Cartography helps set the parameters within which debates over policy and strategy unfold.

We mathematicians often stand accused of skullduggery, but we’ve got nothing on cartographers. Mark Twain jested that there were lies, damned lies, and statistics. An old book from the 1950s instructs readers How to Lie with Statistics. So fraught is the situation that University of Wisconsin math professor Jordan Ellenberg wrote an entire book — and a laugh-out-loud funny one at that — to debunk faulty mathematical thinking and the misadventures to which it gives rise. Such are the consequences of our dark art.
But if numbers inform — and sometimes misinform — think about maps. A map or nautical chart is a picture. It’s a visual medium that conveys lots of seemingly factual information at a glance. One vignette.

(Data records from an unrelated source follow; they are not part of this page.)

Aluminum substituting for francium in FrLiZnS₂ (space group I4̄m2) was studied in ML-r²SCAN with HSE06 band edges (remark: further charges may be stable), where its (+1/0) thermodynamic transition level above the valence band edge equals 2.0 eV.

The cobalt self-interstitial in Co₃Ga₅O₁₂ (space group Ia3̄d) was studied in ML-HSE06 (remark: further charges may be stable), where its (+1/0) thermodynamic transition level above the valence band edge equals 3.3 eV.

Iridium substituting for calcium in CaB₂C₂ (space group I4/mcm) was studied in ML-HSE06 (remark: further charges may be stable), where its (+1/0) thermodynamic transition level above the valence band edge equals 0.4 eV.

Within ML-HSE06, molybdenum substituting for vanadium in gurimite (barium orthovanadate) (remark: further charges may be stable) is found to have a (+1/0) thermodynamic transition level above the valence band edge of 4.4 eV.

Within ML-DD-RSH-CAM, zirconium substituting for thulium in RbTmO₂ (space group R3̄m) (remark: further charges may be stable; 4f levels left out) is found to have a (+1/0) thermodynamic transition level above the valence band edge of 6.2 eV.

Within ML-r²SCAN with HSE06 band edges, N on O's site in CaAl2O4 (space group P21/m) (remark: further charges may be stable) is found to have a (+1/0) thermodynamic transition level above the valence band edge of 1.0 eV.

The antimony self-interstitial in GeSb₂O₄ (space group R3m) was studied in ML-HSE06 (remark: further charges may be stable), where its (+1/0) thermodynamic transition level above the valence band edge equals 1.2 eV.

Hafnium substituting for indium in indium titanate (space group Pnma) was studied in ML-r²SCAN with HSE06 band edges (remark: further charges may be stable), where its (+1/0) thermodynamic transition level above the valence band edge equals 3.6 eV.

Within ML-HSE06, antimony substituting for germanium in Cu₂ZnGeTe₃S (space group Cm) (remark: further charges may be stable) is found to have a (+1/0) thermodynamic transition level above the valence band edge of 0.3 eV.

Within ML-r²SCAN with HSE06 band edges, arsenic substituting for sulfur in sodium tetrathiovanadate (space group P4̄3m) (remark: further charges may be stable) is found to have a (+1/0) thermodynamic transition level above the valence band edge of 0.8 eV.

Within ML-HSE06, P vacancy in ZnSiAsP (space group Cc) (remark: further charges may be stable) is found to have a (+1/0) thermodynamic transition level above the valence band edge of 0.8 eV.

Within ML-HSE06, selenium substituting for arsenic in Ba₂SrAs₄ (space group Fdd2) (remark: further charges may be stable) is found to have a (+1/0) thermodynamic transition level above the valence band edge of 0.5 eV.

Europeans, and Europeanists, fret constantly that the United States must turn its back on Europe to pivot to Asia. You have to blame the Mercator map of the world for such claims. If Washington, D.C. is America’s geopolitical pivot point, and if we assume U.S. leaders can only gaze in one direction, then pivoting to the Far East does indeed mean doing an about-face.
When I discuss the rebalance with various audiences, consequently, I’ve taken to showing the pivot on a Mercator map … and then showing it on a polar azimuthal equidistant projection a spaceman’s-eye view down on the North Pole. When you do so, behold! Forces based on the U.S. west coast and Hawaii surge across the Pacific Ocean, sweeping around one side of the Eurasian periphery. But forces based on the east coast reach Asia through the Mediterranean and Red seas, their closest route to the western Indian Ocean and Persian Gulf. That pathway takes them around Eurasia’s other side.